I tried leaving the start param at its default (start=‘per_serie’), but this still generated the NotImplementedError: tiny datasets.
Looking at statsforecast/ets.py where this error is tracing, I believe it may be a problem specific to my dataset:
https://github.com/Nixtla/statsforecast/blob/main/statsforecast/ets.py
n = len(y)
npars = 2 # alpha + l0
if trendtype in ["A", "M"]:
npars += 2 # beta + b0
if seasontype in ["A", "M"]:
npars += 2 # gamma + s
if damped is not None:
npars += damped
# ses for non-optimized tiny datasets
if n <= npars + 4:
# we need HoltWintersZZ function
raise NotImplementedError("tiny datasets")

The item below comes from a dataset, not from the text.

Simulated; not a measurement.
{"material": "amorphous Nb₆₀Hf₃₃Te₇ oxide", "nominal_atomic_percent": {"Hf": 10.0, "Nb": 18.18, "O": 69.7, "Te": 2.12}, "how_its_cells_were_made": "The learned potential PET-MAD-S 1.6 cooled 6 melts of about 99 atoms (starting temperature 3600 to 4400 K) at 80 to 97 K/ps, with its pressure corrected to DFT's, to 45% of their starting temperature, and then to 300 K in a few ps. VASP, in r²SCAN+rVV10 without spin, then relaxed each glass's atoms and volume at 0 K. Springs kept the hot anions from pairing. So fast a quench leaves more disorder than a real glass has, and the composition may really crystallise or unmix.", "cell": "Number 2 of 6. One cell's values scatter about the glass's.", "atoms_in_the_cell": {"Hf": 10, "Nb": 18, "O": 69, "Te": 2}, "structure": {"method": "A learned potential's quench, last relaxed in r²SCAN+rVV10 by our DFT code.", "cubic_cell_side_angstrom": 11.031, "positions_angstrom": {"Hf": [[4.33, 4.13, 5.38], [5.86, 1.4, 7.1], [3.1, 0.53, 5.6], [10.08, 5.17, 4.49], [7.06, 2.88, 4.03], [9.56, 1.57, 5.46], [1.49, 8.44, 4.53], [9.36, 8.12, 3.31], [8.44, 10.62, 0.13], [2.6, 1.91, 0.4]], "Nb": [[3.97, 7.97, 6.43], [0.74, 11.0, 2.6], [6.68, 10.17, 4.88], [2.87, 8.96, 1.05], [6.54, 8.48, 1.28], [5.08, 0.53, 2.02], [10.72, 9.19, 7.82], [0.88, 2.09, 7.91], [0.58, 5.64, 7.93], [3.53, 4.73, 9.01], [6.52, 6.59, 4.69], [2.78, 10.55, 8.76], [6.38, 2.05, 10.51], [8.36, 10.98, 8.0], [6.88, 5.21, 10.7], [9.36, 3.38, 9.89], [7.26, 7.51, 7.94], [9.86, 2.15, 1.74]], "O": [[6.78, 10.51, 6.96], [9.86, 0.24, 1.46], [8.03, 1.67, 7.19], [10.38, 4.4, 2.61], [3.22, 2.45, 5.36], [4.85, 9.33, 1.23], [2.33, 6.14, 8.65], [5.94, 2.92, 5.8], [3.27, 10.36, 10.51], [1.47, 5.8, 2.05], [1.71, 0.51, 7.12], [6.1, 10.25, 3.1], [7.51, 6.51, 6.42], [9.89, 7.03, 1.66], [9.52, 10.35, 9.47], [7.24, 0.51, 9.46], [10.68, 3.26, 0.31], [3.31, 9.39, 5.38], [8.74, 4.87, 0.21], [2.61, 8.36, 2.85], [1.15, 9.89, 1.14], [7.17, 9.01, 10.63], [2.83, 3.27, 1.91], [4.63, 1.58, 0.32], [2.41, 7.09, 5.87], [6.7, 0.5, 0.86], [10.25, 2.04, 8.82], [8.87, 3.48, 4.96], [0.11, 2.46, 6.24], [6.55, 7.52, 3.08], [10.97, 7.02, 4.21], [5.47, 7.75, 7.91], [0.97, 9.81, 8.96], [2.77, 7.49, 0.16], [8.26, 9.19, 4.7], [2.95, 3.67, 10.42], [4.08, 4.18, 7.35], [5.12, 0.39, 5.33], [1.6, 3.79, 8.13], [5.43, 2.27, 8.93], [1.93, 1.37, 9.54], [0.92, 1.61, 1.61], [7.67, 0.97, 4.67], [5.48, 2.0, 3.03], [10.81, 7.33, 8.23], [6.41, 6.66, 0.75], [7.53, 3.55, 9.43], [8.29, 9.21, 1.81], [3.2, 0.38, 2.03], [3.23, 5.0, 3.91], [4.87, 6.22, 5.72], [1.72, 10.89, 4.2], [5.16, 5.32, 9.71], [8.27, 2.74, 2.43], [4.09, 0.44, 7.62], [6.13, 4.77, 4.08], [5.75, 8.48, 5.38], [8.62, 8.9, 7.71], [8.51, 6.3, 4.14], [8.61, 1.87, 0.02], [10.32, 4.79, 8.98], [3.25, 8.89, 7.98], [6.24, 3.65, 0.57], [10.39, 1.38, 3.61], [9.93, 11.01, 6.85], [7.69, 6.35, 9.26], [10.86, 9.43, 3.43], [0.5, 9.06, 6.23], [0.08, 5.23, 6.23]], "Te": [[10.79, 5.52, 1.06], [3.22, 5.07, 2.06]]}}, "density": {"method": "The volume that VASP's r²SCAN+rVV10 gave after the learned potential's quench.", "known_error": "It was 4% from the measured density (root mean square) in 45 oxide glasses and dense films.", "g_per_cm3": 5.96}, "thermal_conductivity": {"method": "Calculated by the harmonic theory of Allen and Feldman, in r²SCAN+rVV10 without spin, by our plane-wave PAW DFT code. That relaxed the cell's atoms again at its volume, to 0.003 eV/Å, and found its force constants by perturbation theory, at 500 eV and Γ. They were interpolated to 4×4×4 wavevectors, with the long-ranged forces of the Born charges. A mode's diffusivity sums its couplings to the others by the heat flux, and we gave that sum's delta function a Gaussian's standard deviation of 1.1 meV, which is four spacings of the lower half of the modes. The modes have Bose–Einstein statistics, and the structure is frozen at every temperature. Anharmonicity, the long free paths of sound waves, any electrons' heat and a film's interfaces are left out.", "known_error": "It usually reads low, and it failed its check on films. For about 55 bulk oxide glasses at room temperature, it gave a median 0.8 of the measured value, and 0.65 to 1.1 for eight in ten. About a quarter of those were measured as diffusivities, which we multiplied by our own heat capacities. For 19 oxide and nitride films the median was 0.8 too, but that range was 0.5 to 1.6, and it predicted the changes between one laboratory's films no better than assuming none. In–Zn and In–Ga–Zn oxides read 0.45 to 0.75, and no oxide of Hf or Zr could be checked. Other temperatures are nearly unchecked, and the cold values can be much lower still, as Si₃N₄'s was at 100 K.", "cautions": ["Some of these results are doubtful; see the notes after them."], "at_300_k_w_per_m_k": 0.794, "along_x_y_and_z_at_300_k_w_per_m_k": [0.817, 0.779, 0.787], "by_temperature_w_per_m_k": {"100 K": 0.403, "150 K": 0.551, "200 K": 0.657, "250 K": 0.736, "300 K": 0.794, "400 K": 0.871, "500 K": 0.916, "600 K": 0.943}, "notes_on_the_results": {"cautions": ["In this cell, some interpolated modes away from Γ are imaginary, and are left out."]}}, "dielectric_response": {"method": "Perturbation theory in r²SCAN+rVV10 by our DFT code, on a shifted 2×2×2 mesh, with the ions' part from the harmonic modes at Γ. One soft mode can dominate that part in a cell.", "known_error": "These weren't themselves checked against measurements. In 356 oxide cells both constants were a median 2% above those of a method in VASP, whose static constant erred by about 25% against measured oxides. That one was 1.6 to 1.8 times too high for five of nine films with much La or Zr, and only 0.4 to 0.6 of the four highest measured constants, those of Nb₂O₅, SrTa₂O₆, LaLuO₃ and a bismuth borate.", "electronic_dielectric_constant": 4.64, "static_dielectric_constant": 26.7, "mean_born_charges_e": {"Hf": 5.51, "Nb": 6.19, "O": -2.54, "Te": 4.17}}, "run_times": ["r²SCAN+rVV10 relaxation, perturbation theory with a field and Allen–Feldman sums in our DFT code (99 atoms): 642 s on 16 vCPUs (AMD EPYC)."]}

I have sub-series in the hierarchy with too few data points (without adding in leading zeros). Since I am trying to fit AutoETS(model='AAA') onto all series, the (npars + 4) term is greater than n=len(y), which is raising the "tiny datasets" error.
Therefore, I believe this issue can be closed, since it's specific to a modeling approach vs. a bug in the code. Thanks for your help!
Incidentally, are there any plans to implement a MinTraceSparse(nonnegative=True) method in the future? I can handle negative values post-reconciliation, just curious about the roadmap.
Thanks. Can you please open a new issue requesting the nonnegative sparse MinTrace?